Skip to main content

Observability

Use the OpenTelemetry collector, Prometheus, and Grafana dashboards bundled in docker-compose.yml to inspect the running stack.

OpenTelemetry collector

docker-compose.yml runs otel/opentelemetry-collector-contrib configured by otel-collector-config.yaml at the repo root. The collector accepts:

4317   OTLP gRPC
4318 OTLP HTTP
8889 Prometheus metrics scrape endpoint (collector self-metrics)

The backend and the model service both ship traces and metrics to the collector via OTEL_EXPORTER_OTLP_ENDPOINT.

Model service spans and metrics

Use cases in model-service/src/application/use_cases/ wrap their work in OpenTelemetry spans. Span names follow per-method snake_case conventions; both <name>_use_case (for example detect_objects_use_case, track_objects_use_case) and use_case.<name> (for example use_case.extract_claims, use_case.synthesize_summary) are in use. Some use cases emit multiple variant spans rather than a single span per class; for example use_case.augment_ontology.local and .external, use_case.fuse_modalities.sequential / .timestamp_aligned / .native_multimodal / .hybrid, and summarize_video_with_vlm alongside summarize_video_external_api. Span attributes carry the request DTO's identifying fields (video id, persona id, model id where applicable).
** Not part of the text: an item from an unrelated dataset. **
Approximate values from a learned model (not first-principles results):

According to ML-r2SCAN meta-GGA, MgHf4N6 (space group Cmcm) has a modulus of rigidity (G) of 113 GPa.

According to ML-r2SCAN meta-GGA, Si0.62La0.31Ti0.07O1.021N0.55 glass (remark: a learned potential made the glass) has a predicted electronic gap counting tail states of 2.52 eV.

According to ML-r²SCAN, quasi-harmonic to first order, Ga3O3N (space group P63/m) has a mean linear thermal expansion coefficient at 300 K from r2SCAN of 2.1 ×10⁻⁶ K⁻¹.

Outbound adapters in model-service/src/infrastructure/adapters/outbound/ record inference metrics through the record_inference helper in infrastructure/observability/telemetry.py:

counter       model.inference.count    (monotonic; "Number of model inference calls")
histogram model.inference.duration (unit s; model inference duration in seconds)
labels task, model
counter-only result (success | error)

The counter carries task, model, and result; the duration histogram carries task and model only. The metrics surface in Prometheus through the OTel collector's :8889 exporter. The bundled Grafana dashboards (error and RBAC) do not visualize these metrics yet; query them directly through Prometheus.

Prometheus

Prometheus runs at :9090 with prometheus.yml from the repo root. Scrape targets include the OTel collector's metrics exporter on :8889. Alert rules are defined in prometheus-alerts.yml.

Grafana

Grafana runs at :3002. Dashboards live in grafana-dashboards/ in the repo root.

Frontend telemetry

The frontend posts batched traces to POST /api/telemetry/traces, which the backend forwards to the collector. This is the only way client-side spans reach the trace pipeline; direct OTLP from the browser is not used.

Logs

Each service uses Pino-style structured JSON for the backend, Python logging for the model service, and console for the frontend. There is no centralized log aggregator in the default stack; pipe docker compose logs -f <service> or attach a sidecar.